Upstairs, one is greeted by a shrine to the dogs of the Soviet space
program, such as the famous Strelka. A newer installation presents
the nearly lost folk traditions of the cat’s cradle; another—perhaps
the most beautiful of all—is about the mystical theories of Athanasius
Kircher, “the last man to search for universal knowledge.” There are
many other exhibits—the museum is larger than its exterior
suggests—and all of them are fascinating, like the mysterious,
nostalgic boxes of Joseph Cornell.
Perhaps it’s about the preservation of nearly lost
knowledge—remembrances of things past—but the museum also challenges
the visitor to find absurdity amid the solemnity. Some describe the
MJT as a “meta-museum,” a commentary on the role that such
institutions have played in Western culture.
In 1996 the MJT was the subject of a Pulitzer Prize-winning book by
Lawrence Weschler: Mr. Wilson’s Cabinet Of Wonder: Pronged Ants,
Horned Humans, Mice on Toast, and Other Marvels of Jurassic Technology.
In 2001 Wilson received a MacArthur “Genius Grant,” and his
work was the subject an NPR discussion that year.

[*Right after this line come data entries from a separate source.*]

First-principles data

formula & space group & case & functional & calculated band gap [eV] & experiment \\
\hline
NbTe2Br2 & P-1 & +1.5% biaxial strain in the (001) plane & M06-HF & 5.91 & - \\
tetragonal ordered TaGe$_{0.5}$Si$_{1.5}$ & P4/nmm, No. 129 & - & TM & 0.00 & TaGe0.5Si1.5 (alloy): band gap = 0 eV (metallic, no gap) \\
tetragonal BaNiSn$_{3}$ & I4mm, No. 107 & +1% biaxial strain in the (001) plane & r2SCAN & 0.00 & - \\
orthorhombic FI$_{3}$ & Cmc2$_{1}$, No. 36 & - & HSE06+D3 & 2.15 & - \\
trigonal CdIr$_{2}$Sn$_{2}$ & P$\bar{3}$m1, No. 164 & +2% biaxial strain in the (0001) plane & HISS & 0.00 & - \\
monoclinic Br$_{3}$In & C2/m, No. 12 & - & r²SCAN+D3(BJ) & 3.06 & - \\
tetragonal Al$_{5}$CoY & P4/mmm, No. 123 & +3% uniaxial strain along [100] & OFR2 & 0.00 & - \\
rhombohedral MnS$_{2}$ & R$\bar{3}$m, No. 166 & - & HSE06 & 0.51 & MnS2 (Pa-3): band gap = 2.0 eV (approximate value quoted from Zhou et al.) \\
Calculated properties

Cd4As3P5 (P1) was studied in r2SCAN, where its electron effective mass m* equals 0.53 m0.
Within r2SCAN, Fr4Na3LiTe4 (I-42m) is found to have an electron effective mass m* of 0.22 m0.
the magnesium cadmium sulfide MgCdS₂ (Cm) was studied in PBEsol, where its electron effective mass m* equals 0.20 m0.
the strontium technetium oxide SrTcO₃ (C2/m) was studied in PBEsol, where its electron effective mass m* equals 1.57 m0.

{"formula": "KCoIrCl₆", "sg": "C2, no. 5", "xc": "r²SCAN+U+rVV10", "magnetic moment per atom [μ_B/atom]": 0.33}
{"formula": "Ta2Mn3Ru", "sg": "P63/mmc", "xc": "r2SCAN", "average Ta Bader charge [e]": 0.83, "average Mn Bader charge [e]": -0.09, "average Ru Bader charge [e]": -1.40}
{"formula": "RaHfAs2", "sg": "R-3m", "xc": "r²SCAN+rVV10", "ρλ product along the least favorable axis [×10⁻¹⁶ Ω m²]": 84.8}
{"formula": "C16H12BrN3S", "sg": "P-1", "xc": "r²SCAN+rVV10", "E_f [eV atom⁻¹]": 0.09}
{"formula": "Sr₃FeGe₂O₉", "sg": "P-3m1, no. 164", "xc": "r²SCAN+U", "per-atom electron population of the occupied O(2p) states": 5.1, "EF-referenced center of mass of the occupied O 2p partial DOS [eV]": -2.36}
{"formula": "Y₂FeIr₂", "sg": "Immm, no. 71", "xc": "r2SCAN", "largest sphere-integrated spin magnetic moment [μ_B]": 3.06}
{"formula": "LaRuGa₃", "sg": "Pm-3m, no. 221", "xc": "r2SCAN", "E_f [eV atom⁻¹]": -0.54}
{"formula": "PdZnAl3", "sg": "Cmce", "xc": "r2SCAN", "hyperbolic window width [eV]": 0.00, "avg. Im ε_inter for λ from 800 to 2500 nm": 51}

DFT results

| crystal | space group | system | functional | calculated band gap [eV] | lab value |
|---|---|---|---|---|---|
| TaTi₂CoSi₄ | Pmmm, no. 47 | - | DFT (PBEsol) | 0.00 | - |
| HfZrN₂ | P6̄m2, no. 187 | P6̄m2 configuration, 50% heteroatomic pairs | AM05 | 0.00 | - |
| brizziite (NaSbO₃) | - | - | HSE06@PBE | 4.53 | band gap 3.6 eV (ilmenite) |
| HfZr₂O₆ | P3̄m1, no. 164 | - | rSCAN | 3.96 | - |
| PdS2 | P-3m1 | at 3 GPa | optB88-vdW | 0.00 | PdS2 (Pbca) at ambient pressure: band gap 0.8 eV (powder, upper end of quoted experimental range 0.7-0.8 eV) |
| Pb₄SeSTe₂ | P2/m, no. 10 | - | DFT (PBEsol) | 0.38 | - |
| LaAlO3 | Imma | -2% biaxial strain in the (001) plane | DFT (PBEsol) | 3.57 | unstrained LaAlO3 (perovskite): band gap 5.6 eV (d-state bandgap) |
| CrHf4NbN6 | P-3m1 | +2.4% uniaxial strain along [0001] | HSEsol | 0.00 | - |
| Ga₂TeSe | - | two-dimensional structure | DFT (r2SCAN) | 1.77 | - |
| WMoAl₁₀ | P312, no. 149 | applied [112̄0]–[11̄00] shear of +3.38% | BLYP | 0.00 | - |
| TiFePdSi₂ | I4̄m2, no. 119 | in the ZrFePdSi₂ lattice | DFT (PBEsol) | 0.00 | - |
| Pd3PtSe4S4 | P-1 | - | DFT (PBE) | 0.00 | - |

Calculated properties

r2SCAN meta-GGA run on La2UN4 [Pbam] finished: bulk modulus divided by modulus of rigidity = 2.41, speed of longitudinal sound waves = 5.33 km s⁻¹, transverse acoustic velocity = 2.75 km s⁻¹, mean acoustic wave velocity = 3.08 km s⁻¹, Debye temperature T_D = 363 K, κ_ph,min = 0.94 W/mK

First-principles data

[HSE06-D3(BJ)//r2SCAN+rVV10] (101) face of α-cristobalite (SiO₂) bearing 4.9 chlorine atoms per square nanometer, inhibitor layer of aniline (bound by aniline + Cl* → C6H6N* + HCl), 1.63 nm² periodic slab model (remark: r2SCAN+rVV10 missed its lab check on layers' densities and losses; this layer may not form): number of molecules per unit area at saturation (until sites run out or further molecules gain over 0.5 eV less than the first) = 4.9 molecules per nm²
[ωB97M-V//r2SCAN+rVV10] amorphous Al₂O₃ with 7.2 OH/nm², inhibitor layer of 1,3-dimethylimidazol-2-ylidene (bound by IMe → IMe*), 1.11 nm² periodic slab model (remark: r2SCAN+rVV10 missed its lab check on layers' densities and losses; one more molecule would fit; one patch of a glass that a learned potential made; the slab has a lower form): number of molecules per unit area at saturation (until sites run out or further molecules gain over 0.5 eV less than the first) = 0.9 molecules per nm²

C18H16Cl2 (#2); r²SCAN+rVV10; NN C–H separation 1.08 Å; C–C nearest-neighbor distance 1.34 Å; NN C–Cl separation 1.75 Å
AgPS4 (#2); r²SCAN+rVV10; conduction-band effective mass 0.77 mₑ
Ba2HfVO6 (#139); r²SCAN+U; average Ba Bader charge 1.57 e; average Hf Bader charge 2.64 e; average V Bader charge 2.23 e; average O Bader charge -1.34 e
La4CoSn2 (#11); DFT (r2SCAN); net magnetization 0.0 Bohr magnetons per atom
Ag2AuZn7 (#8); DFT (r2SCAN); reflectance at a wavelength of 450 nm 70 %; reflectance at a wavelength of 550 nm 71 %; reflectance at a wavelength of 633 nm 72 %; reflectance at a wavelength of 650 nm 73 %
Cs3Ca2PaO6 (#12); DFT (r2SCAN); ΔEf -2.8 eV atom⁻¹
C24H30B2N2O2 (#2); r²SCAN+rVV10; splitting of the top two valence bands 0.89 eV
La2RuIrB2N2 (#115); DFT (r2SCAN) (remark: metallic, and in good metals electrons carry most of the heat); ratio of bulk modulus to shear modulus 2.61; longitudinal speed of sound 5.54 km s⁻¹; transverse wave speed cT 2.79 km s⁻¹; average speed of sound 3.13 km s⁻¹; Debye temperature θD 385 K; κL,min 1.1 W/m·K
FeRuRh3 (#11); DFT (r2SCAN); average Fe Bader charge 0.68 e; average Ru Bader charge 0.01 e; average Rh Bader charge -0.23 e
MnIr3Al2 (P-3m1); DFT (r2SCAN); logarithmic volume derivative of the magnetic moment 0.45; incompressibility K 240 GPa
C16H30N2NiO10 (#2); r²SCAN+rVV10; NN H–O separation 0.98 Å; NN H–C separation 1.09 Å; NN C–O separation 1.25 Å; NN N–C separation 1.48 Å; NN Ni–O separation 2.06 Å
La3Ni2Pt2Ge4 (#71); DFT (r2SCAN); volume-specific absorption cross-section σ_abs/V of a small sphere in H₂O (400–700 nm) 16 μm²/μm³; volume-specific absorption cross-section σ_abs/V of a small sphere in H₂O (700–1350 nm) 8.1 μm²/μm³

First-principles data

According to r²SCAN, monoclinic V2Ca2O7 (C2/m) has an average volume per atom of 14.8 Å3/atom.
DFT-LDA run on Zr2GeSiO8 (space group C2/m, No. 12) finished: ⟨d⟩ from the Zr site to its 6 NNs = 2.062 Å
DFT (PBEsol) run on Co2NiZn (space group P4/mmm, No. 123) finished: computed VBM–CBM gap = 0.00 eV
LAK run on ZrPt3Si3Ge (space group Pm, No. 6) (remark: doubtful: it includes the strain energy of another functional's geometry) finished: formation energy from the elements = -0.44 eV atom⁻¹
DFT (PBE) run on ScCu2InO4 (space group C2/m, No. 12) (remark: doubtful: it includes the strain energy of another functional's geometry) finished: formation energy from the elements = -1.68 eV atom⁻¹
DFT (PBE) run on Fe2GeSi (space group P21, No. 4), 4.5 GPa finished: a-axis lattice constant = 4.531 Å, lattice parameter b = 4.530 Å, lattice constant c = 4.538 Å, calculated density = 7.574 g/cm3, avg. NN distance rNN = 2.314 Å, shortest Fe–neighbor distance in the first coordination shell = 2.289 Å
DFT (PBE) run on LuV6Si6 (space group P6/mmm, No. 191) finished: a-axis lattice constant = 5.141 Å, lattice constant c = 8.244 Å
DFT (PBE) run on Cr4NbN5 (space group Immm, No. 71) finished: magnetic moment per atom = 0.98 μ_B/atom
DFT (PBE) run on VCrSe2 (space group C2/m, No. 12), -1.2% uniaxial strain parallel to [010] finished: average volume per atom = 18.0 Å^3/atom
r2SCAN meta-GGA run on KNaPdF4 (space group Fmm2, No. 42) finished: average volume per atom = 15.9 Å^3/atom
DFT (PBEsol) run on MgTe (space group F-43m, No. 216) finished: Voigt–Reuss–Hill shear modulus = 11.61 GPa, isotropic Young's modulus in the Voigt–Reuss–Hill (VRH) scheme = 31.50 GPa, C11 = 45.79 GPa, C12 = 31.95 GPa, C44 = 16.42 GPa
DFT (PBE) run on Lu6AuCd (space group Pm-3, No. 200) finished: a-axis lattice constant = 5.914 Å, calculated density = 10.91 g/cm3, avg. NN distance rNN = 3.028 Å, shortest Lu–neighbor distance in the first coordination shell = 2.935 Å, longest center-to-vertex distance in the Lu coordination polyhedron = 3.621 Å
DFT-LDA run on LaY (space group P-6m2), at 4 GPa finished: lowest optical phonon frequency at Γ (imaginary shown as negative) = 46.03 cm⁻¹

I’ve been fascinated by the MJT from afar since that time and have
become a regular visitor of the Web site, as well as a reader of the
books recommended there on topics such as the history of museums, the
art of nature illustration, and magic. I’ve also toured the museum
via a DVD called Inhaling the Spore: A Journey Through the Museum of
Jurassic Technology.
So, it was a great thrill for me to finally experience the museum on
Friday and an even greater one to see David Wilson in person at two
sessions hosted by the MLA on Saturday: one a “creative conversation,”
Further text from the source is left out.